Second, China needs to be careful not to pursue a resource-first or resource-only policy in Africa and elsewhere. At the very least, Beijing should be prudent not to be viewed as a resource-thirsty monster. When China expands its economic relations with Africa, it should not be viewed as bringing certain mercantilist behaviors to its partners by ignoring environmental protection, labor rights, and corporate social responsibility. It is noted that China is improving its practice lately, after receiving some criticism in this regard.
YCW: The People’s Liberation Army (PLA) recently celebrated its 90th birthday. What challenges will the army face in the future?
SDL: Again, the major challenges are from within. First, corruption as well as non-professionalism has been a culture inside the armed forces since China’s opening up. This has seriously undermined the army as an institution. Despite Xi’s cracking down, this problem may still linger for a while.
Second, the army faces challenges due to its mentality. China’s land reclamation in the South China Sea certainly puts security pressure on its maritime neighbors and other major users of this sea lane. Building roads through PCK is insensitive of India’s security sensitivities. Building roads at Doklam, the place under dispute between China and Bhutan, gives New Delhi a pretext (as it has a security treaty with Bhutan) to step into China. So sensitive is the strategic impact of China’s roads.
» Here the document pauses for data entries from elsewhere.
Computed values

| Crystal | Symmetry | System | Theory | Remark | Result | experimental value |
|---|---|---|---|---|---|---|
| Nb2Ru3Ge2 | R3m | - | PET-OMat-S (machine-learned potential) | - | elastic constant C44 70.83 GPa; highest zone-centre vibration of the computed cell 247.2 cm⁻¹; Poisson's ratio (Hill average) 0.332; longitudinal speed of sound in a polycrystal 5.751 km/s; transverse speed of sound in a polycrystal 2.886 km/s; elastic Debye temperature 380.6 K | - |
| HfNbCS | P-6m2, hexagonal | - | PET-OMAD-S (machine-learned potential) | - | elastic constant C44 144.4 GPa; Poisson's ratio (Hill average) 0.244; longitudinal speed of sound in a polycrystal 5.925 km/s; transverse speed of sound in a polycrystal 3.449 km/s; elastic Debye temperature 473.9 K | - |
| cadmoselite (cadmium selenide) | - | - | PBEsol+D3(BJ) | - | elastic constant C44 12.02 GPa; Poisson's ratio (Hill average) 0.388; longitudinal speed of sound in a polycrystal 3.611 km/s; transverse speed of sound in a polycrystal 1.547 km/s; elastic Debye temperature 173.2 K | C44 13 GPa (hexagonal, 298 K, ultrasound), Poisson's ratio 0.37, longitudinal speed of sound 3.86 km/s (300 K), transverse speed of sound 1.54 km/s (300 K), Debye temperature 181 K |
| CrMoGe2O4 | R-3m, rhombohedral | 1 + 1 superlattice | PET-OMat-S (machine-learned potential) | doubtful: it relaxed to a cell whose proportions differ from the given one's by over 8% | elastic constant C44 21.32 GPa; Poisson's ratio (Hill average) 0.345; longitudinal speed of sound in a polycrystal 5.356 km/s; transverse speed of sound in a polycrystal 2.604 km/s; elastic Debye temperature 365.2 K | - |
| Hf2TaNbMn4 | P4/mmm, tetragonal | 1 + 1 superlattice | PET-OMat-S (machine-learned potential) | - | elastic constant C44 49.10 GPa; Poisson's ratio (Hill average) 0.328; longitudinal speed of sound in a polycrystal 4.778 km/s; transverse speed of sound in a polycrystal 2.415 km/s; elastic Debye temperature 326.5 K | - |
| Y4Ru2Zn2BC | P4/mmm, tetragonal | 1 + 1 superlattice | MACE-MPA-0 (machine-learned potential) | - | elastic constant C44 21.76 GPa; Poisson's ratio (Hill average) 0.316; longitudinal speed of sound in a polycrystal 4.859 km/s; transverse speed of sound in a polycrystal 2.518 km/s; elastic Debye temperature 309.7 K | - |
| Ta4WRu3 | P4/mmm | - | PET-MAD-S 1.6 (machine-learned potential) | - | elastic constant C44 87.19 GPa; highest zone-centre vibration of the computed cell 189.6 cm⁻¹; Poisson's ratio (Hill average) 0.329 | - |
| Fe2Pt3Ni | P4/mmm, tetragonal | - | PET-OMat-S (machine-learned potential) | - | elastic constant C44 104.1 GPa; Poisson's ratio (Hill average) 0.289; longitudinal speed of sound in a polycrystal 4.324 km/s; transverse speed of sound in a polycrystal 2.356 km/s; elastic Debye temperature 326.5 K | - |
| NaCuMnTeSe | P3m1 | 1 + 1 superlattice | SevenNet-0 (machine-learned potential) | - | elastic constant C44 9.87 GPa; highest zone-centre vibration of the computed cell 195.7 cm⁻¹; Poisson's ratio (Hill average) 0.342; longitudinal speed of sound in a polycrystal 3.078 km/s; transverse speed of sound in a polycrystal 1.509 km/s; elastic Debye temperature 176.1 K | - |
| HfCoPdIn | P4/nmm, tetragonal | - | PET-OMat-S (machine-learned potential) | - | elastic constant C44 78.16 GPa; Poisson's ratio (Hill average) 0.361; longitudinal speed of sound in a polycrystal 4.222 km/s; transverse speed of sound in a polycrystal 1.967 km/s; elastic Debye temperature 258.6 K | - |
| VGeO2 | R-3m, rhombohedral | - | PET-OMat-S (machine-learned potential) | - | elastic constant C44 31.83 GPa; Poisson's ratio (Hill average) 0.355; longitudinal speed of sound in a polycrystal 5.936 km/s; transverse speed of sound in a polycrystal 2.817 km/s; elastic Debye temperature 403.3 K | - |
| Y2MoO2 | I4/mmm | - | SevenNet-0 (machine-learned potential) | - | elastic constant C44 3.29 GPa; highest zone-centre vibration of the computed cell 466.9 cm⁻¹; Poisson's ratio (Hill average) 0.384; longitudinal speed of sound in a polycrystal 4.104 km/s; transverse speed of sound in a polycrystal 1.778 km/s; elastic Debye temperature 220.5 K | - |
| AgAuZnGeTe4 | I-4, tetragonal | 1 + 1 superlattice | PET-OMat-S (machine-learned potential) | - | elastic constant C44 22.37 GPa; highest zone-centre vibration of the computed cell 196.3 cm⁻¹; Poisson's ratio (Hill average) 0.333; longitudinal speed of sound in a polycrystal 3.192 km/s; transverse speed of sound in a polycrystal 1.597 km/s; elastic Debye temperature 169.4 K | - |
| AuIn4Sb | R-3m, rhombohedral | - | PET-OMat-S (machine-learned potential) | - | elastic constant C44 4.47 GPa; Poisson's ratio (Hill average) 0.424; longitudinal speed of sound in a polycrystal 2.535 km/s; transverse speed of sound in a polycrystal 0.920 km/s; elastic Debye temperature 101.5 K | - |
| Sc4Au2TlCd | P4/mmm, tetragonal | 1 + 1 superlattice | SevenNet-l3i5 (machine-learned potential) | - | elastic constant C44 25.80 GPa; Poisson's ratio (Hill average) 0.376; longitudinal speed of sound in a polycrystal 3.311 km/s; transverse speed of sound in a polycrystal 1.474 km/s; elastic Debye temperature 177.6 K | - |
| AlB2-type ZrB2 | P6/mmm | - | PET-OMat-S (machine-learned potential) | - | elastic constant C44 250.6 GPa; Poisson's ratio (Hill average) 0.129; longitudinal speed of sound in a polycrystal 9.297 km/s; transverse speed of sound in a polycrystal 6.069 km/s; elastic Debye temperature 910.2 K | C44 247.5 GPa (single crystal, 300 K), Poisson's ratio 0.144 (AlB2 type), Debye temperature 910 K |
| tetragonal SiS2 | I-42d | - | r²SCAN | - | elastic constant C44 36.71 GPa; Poisson's ratio (Hill average) 0.207; longitudinal speed of sound in a polycrystal 5.109 km/s; transverse speed of sound in a polycrystal 3.106 km/s; elastic Debye temperature 363.1 K | - |
| HfTiNi3CuGa2 | P3m1, trigonal | 1 + 1 superlattice | PET-OMat-S (machine-learned potential) | - | elastic constant C44 51.85 GPa; highest zone-centre vibration of the computed cell 252.9 cm⁻¹; Poisson's ratio (Hill average) 0.323; longitudinal speed of sound in a polycrystal 5.031 km/s; transverse speed of sound in a polycrystal 2.575 km/s; elastic Debye temperature 355.6 K | - |
| germanium diselenide | I-42d, tetragonal | - | r²SCAN | - | elastic constant C44 23.13 GPa; Poisson's ratio (Hill average) 0.233; longitudinal speed of sound in a polycrystal 2.860 km/s; transverse speed of sound in a polycrystal 1.688 km/s; elastic Debye temperature 183.1 K | - |
| LiNbO3-type magnesium metatitanate | - | - | rigid-ion Morse (force field) | - | elastic constant C44 97.94 GPa; Poisson's ratio (Hill average) 0.274; longitudinal speed of sound in a polycrystal 9.266 km/s; transverse speed of sound in a polycrystal 5.170 km/s; elastic Debye temperature 788.0 K | MgTiO3 (R-3): Debye temperature 687 K (from elastic constants, from the density and sound velocities measured by Liebermann); MgTiO3 (ilmenite structure, R-3): longitudinal speed of sound 8.38 km/s (polycrystal), transverse speed of sound 4.49 km/s (polycrystal) |
| TiCdMg2 | P4/mmm, tetragonal | - | SevenNet-0 (machine-learned potential) | - | elastic constant C44 23.35 GPa; highest zone-centre vibration of the computed cell 232.0 cm⁻¹; Poisson's ratio (Hill average) 0.370 | - |
| NbWGa | I4mm | - | PET-OMat-S (machine-learned potential) | - | elastic constant C44 90.01 GPa; highest zone-centre vibration of the computed cell 239.2 cm⁻¹; Poisson's ratio (Hill average) 0.291; longitudinal speed of sound in a polycrystal 5.163 km/s; transverse speed of sound in a polycrystal 2.802 km/s; elastic Debye temperature 364.7 K | - |
| MoAs | I41md | - | PET-MAD-S 1.6 (machine-learned potential) | - | elastic constant C44 87.85 GPa; Poisson's ratio (Hill average) 0.268; longitudinal speed of sound in a polycrystal 5.768 km/s; transverse speed of sound in a polycrystal 3.247 km/s; elastic Debye temperature 424.8 K | - |
| wurtzite magnesia | P63mc, hexagonal | - | PET-OMat-S+D3(BJ) (machine-learned potential) | - | elastic constant C44 60.28 GPa; Poisson's ratio (Hill average) 0.336; longitudinal speed of sound in a polycrystal 7.760 km/s; transverse speed of sound in a polycrystal 3.859 km/s; elastic Debye temperature 565.3 K | MgO (Fm-3m): Poisson's ratio 0.18 (298 K); MgO (periclase, Fm-3m): Debye temperature 940 K (approximate value); MgO (rock salt, Fm-3m): longitudinal speed of sound 9.699 km/s (298 K, Hill average of single-crystal elastic constants, ultrasonic pulse), transverse speed of sound 6.014 km/s (300 K, Hill average of single-crystal constants, ultrasonic pulse) |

As well, given North Korea’s nuclear test in January 2016, China has seemed insensitive of South Korea’s security concerns by being unwilling to talk to then-President Park on the phone. This, to some extent, led to the latter’s policy switch to allow THAAD to be deployed on its territory.
Lastly—the Taiwan issue. Again, this is a domestic issue. How to cope with Taiwan’s drifting and using the Mainland’s strength properly constitutes the topmost challenge faced by China and its PLA.
All of these issues could be handled more smoothly if Beijing maintains a calm and measured mentality.